“Success is not the key to happiness. Happiness is the key to success. If you love what you are doing, you will be successful.” ~ Albert Schweitzer
French-German philosopher Albert Schweitzer won the 1952 Nobel Peace Prize in recognition of his philosophical work entitled ‘Reverence of Life’. It was in this work that the now famous quote about success and happiness became his greatest legacy. It is so simple, yet almost all of us find it so hard to live by.
It is somehow engrained in our psyche that to be happy we first need to have achieved great success. But it is simply not true. In fact it is completely untrue – because the inverse is the truth. Happiness, as Schweitzer came to realize, is the key to success.
Since I came to New York City, I have met many different types of people. The pursuit of happiness is everywhere; they even advertise it for sale on subway billboards.

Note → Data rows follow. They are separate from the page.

{"formula": "rhombohedral Al₂TeSe", "sg": "R3m", "xc": "r2SCAN+D3(BJ)", "cell volume per atom [A^3/atom]": 28.0}
{"formula": "rhombohedral Cr2S3", "sg": "R-3", "xc": "PET-OMat-S (machine-learned potential)", "remark": "not the ground state", "cell volume per atom [A^3/atom]": 17.1}
{"formula": "ZrNbCN", "sg": "R3m", "case": "+1% uniaxial strain along [11-20]", "xc": "GGA-PBEsol", "cell volume per atom [A^3/atom]": 11.5}
{"formula": "layered lithium cobaltate", "case": "(0001) in-plane biaxial strain of +2%", "xc": "GGA-PBE", "cell volume per atom [A^3/atom]": 8.4, "lab value": "unstrained LiCoO2 (R-3m): volume = 8.06 Å³/atom (diffraction)"}
{"formula": "monoclinic Hf₅C₂N₃", "sg": "C2/m", "case": "(001) in-plane biaxial strain of -4.5%", "xc": "MACE-MPA-0 (machine-learned potential)", "cell volume per atom [A^3/atom]": 11.2}
{"formula": "rhombohedral WZrSiN", "sg": "R3m", "xc": "PET-OMat-S (machine-learned potential)", "cell volume per atom [A^3/atom]": 14.5}
{"formula": "hexagonal AgCs₅Te₃", "sg": "P6̄2m", "xc": "GGA-PBE", "cell volume per atom [A^3/atom]": 56.7}
{"formula": "zinc-blende cadmium(II) sulfide", "sg": "F4̄3m", "xc": "DFT-LDA", "cell volume per atom [A^3/atom]": 23.8, "lab value": "volume = 24.81 Å³/atom (diffraction)"}
{"formula": "monoclinic Pt₄SiGe₃", "sg": "Pm", "case": "(100) in-plane biaxial strain of +3%", "xc": "optB88-vdW", "cell volume per atom [A^3/atom]": 17.4}
{"formula": "tetragonal Sn₃C₂Ge", "sg": "I4̄m2", "xc": "GGA-PBE", "cell volume per atom [A^3/atom]": 20.2}
{"formula": "monoclinic CoFeB₂", "sg": "P2₁/m", "case": "ε_[001] = +3%, uniaxial", "xc": "GGA-PBEsol", "cell volume per atom [A^3/atom]": 7.8}
{"formula": "ScBiFe2O6", "sg": "R3", "case": "spins ferromagnetic", "xc": "GGA-PBEsol", "cell volume per atom [A^3/atom]": 11.0}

Despite the economy not being as vibrant as it once was, there are still a great number of rich people in the Big Apple, and they are all chasing happiness.
But here is the thing: many of the rich people I meet are stressed and unhappy. Working so hard in the pursuit of a successful career has come for many at the cost of tranquility and happiness. Life is a succession of missed moments of awareness.

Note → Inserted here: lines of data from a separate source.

DFT results

gaseous AlCl2(OH2), name: aquadichloroaluminium by ωB97M-V//ωB97X-D3(BJ) → Al 3s contribution to the orbital occupied by the extra electron in the fragmented anion 54 %, Cl 3p contribution to the orbital occupied by the extra electron in the fragmented anion 23 %, Al 3p contribution to the orbital occupied by the extra electron in the fragmented anion 18 %, contribution from outside the free atoms' occupied shells to the added electron's orbital in the fragmented anion 4 %, √⟨r²⟩ for the orbital holding the added electron in the fragmented anion 2.0 Å
gaseous AlCl2(NH3), name: amminedichloroaluminium by ωB97M-V//ωB97X-D3(BJ) → Al 3s contribution to the orbital occupied by the extra electron in the fragmented anion 54 %, Cl 3p contribution to the orbital occupied by the extra electron in the fragmented anion 23 %, Al 3p contribution to the orbital occupied by the extra electron in the fragmented anion 18 %, contribution from outside the free atoms' occupied shells to the added electron's orbital in the fragmented anion 5 %, √⟨r²⟩ for the orbital holding the added electron in the fragmented anion 2.0 Å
{"formula": "Pt2Se3Te", "case": "neutral tellurium-on-platinum antisite defect (next to 3 Se and 3 Te) in a sheet, 24 atoms per supercell, pure elements as reference", "xc": "PET-OMAD-S (machine-learned potential)", "defect formation energy [eV]": 1.40}
{"formula": "ZrN", "sg": "P63/mmc", "case": "neutral B interstitial, 36-atom cell, N-rich", "xc": "DFT-LDA", "remark": "doubtful: it includes the strain energy of another functional's geometry", "defect formation energy [eV]": 4.43}
{"formula": "cubic Cd3ZnS4", "sg": "P-43m", "case": "neutral cadmium self-interstitial, 32 atoms per supercell, pure elements as reference", "xc": "MACE-MPA-0 (machine-learned potential)", "defect formation energy [eV]": 2.38}
{"formula": "monoclinic Cu3In2AlO6", "sg": "C2/m", "case": "neutral vacant copper site (4-fold site), 36 atoms per supercell, pure elements as reference", "xc": "DFT (PBEsol)", "defect formation energy [eV]": 1.14}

Earlier in the spring, I spent a day in the company of a man who was in foul mood because the lawnmower he needed to use to cut the grass at one of his houses had a flat tire. In his world on that day, everything was wrong and he was stressed and cranky. He was absolutely not enjoying life despite his undoubted real estate success. Happiness was in short supply.

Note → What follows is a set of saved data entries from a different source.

DFT results

Formula & Symmetry & Method & Result & lab value \\
\hline
K2As2P & Fmmm & r²SCAN+rVV10 & b-axis hole mass mh,b 0.40 m_0; a-axis hole mass mh,a 0.47 m_0; m*h,∥c 2.2 m_0 & - \\
AsCu₂Hf₄P & Pm & DFT-r2SCAN & single-crystal elastic constant C46 16.4 GPa & - \\
GaO₅ScSr₂ & Cmc2₁ & DFT-r2SCAN & scandium 3d occupation number per atom 1.3; normalized first moment of the occupied Sc 3d projected density of states about the VBM -1.75 eV; gallium 4s occupation number per atom 0.5; normalized first moment of the occupied Ga 4s projected density of states about the VBM -5.28 eV; gallium 4p occupation number per atom 0.8; normalized first moment of the occupied Ga 4p projected density of states about the VBM -3.10 eV & - \\
BaYAgTe2Se & C2/m & r²SCAN+rVV10 & single-crystal elastic constant C11 62.2 GPa; single-crystal elastic constant C12 30.7 GPa; single-crystal elastic constant C13 25.1 GPa; single-crystal elastic constant C22 86.8 GPa; single-crystal elastic constant C23 19.2 GPa; single-crystal elastic constant C33 80.6 GPa & - \\
Co₂GaNSr & Cmcm & DFT-HSE06 & theoretical band gap 0.00 eV & - \\
Zn2Ti3O8 & R-3m & DFT-r2SCAN & energy above the convex hull 92 meV atom⁻¹; crystal binding energy relative to isolated atoms 5.79 eV/atom; volumetric mass density 4.61 g/cm^3 & ZnTi1.5O4 (alloy, spinel, Fd-3m): density = 4.52 g/cm³ (X-ray density) \\
ErHO₁₂P₄ & P2₁/c & DFT-r2SCAN & E_form -2.51 eV/atom & - \\
GeLa₆S₄ & Cmcm & r²SCAN+rVV10 & net magnetic moment μ 0.09 μB/atom & - \\
AgBaBi & P6̄m2 & r²SCAN+rVV10 & bismuth 6p occupation number per atom 4.6; normalized first moment of the occupied Bi 6p projected density of states about EF -2.17 eV & - \\
CsNiO₂ & C2/c & r²SCAN+U & effective mass of electrons at an angle of 17° to the crystallographic a axis 48 m_0 & - \\
AmBrF & P4/nmm & DFT-r2SCAN & net magnetic moment μ 0.00 μB/atom & - \\
BiF₁₂Na₆ & P1̄ & DFT-r2SCAN & electric field gradient Vzz at Bi -11.4 ×10²¹ V/m²; (Vxx − Vyy)/Vzz at the Bi site 0.95; absolute value of the nuclear quadrupole coupling constant of bismuth 117 MHz; highest zero-field quadrupole resonance frequency of the Bi nuclei 17.9 MHz & - \\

I pointed out that if he looked at it from a slightly different perspective, he would realize that it was a minor problem, and the fact that he had several valuable properties was the positive to take from it. He couldn’t understand what I meant. The lawnmower had a flat and that was it. Everything may as well have been broken.
Many people with successful careers have more things to take care of. For a ‘successful’ couple in New York City, having a vacation bolt-hole, or a second car or an extra vacation seems like the type of lifestyle that leads to happiness. But it also brings extra chores. Additional properties require additional maintenance and additional expenses. Extra vacations mean less free time, and in some ways are counter-productive.
This is not to say that the trimmings of an affluent lifestyle are a bad thing. If the career and monetary success are built using happiness, then the happiness will grow exponentially as a result. But if the lavishness is built out of something else and in the pursuit of happiness, then the goal will always be slightly out of reach due to the additional workload and responsibility. All of the hard work will be for nothing is the end game is more stress.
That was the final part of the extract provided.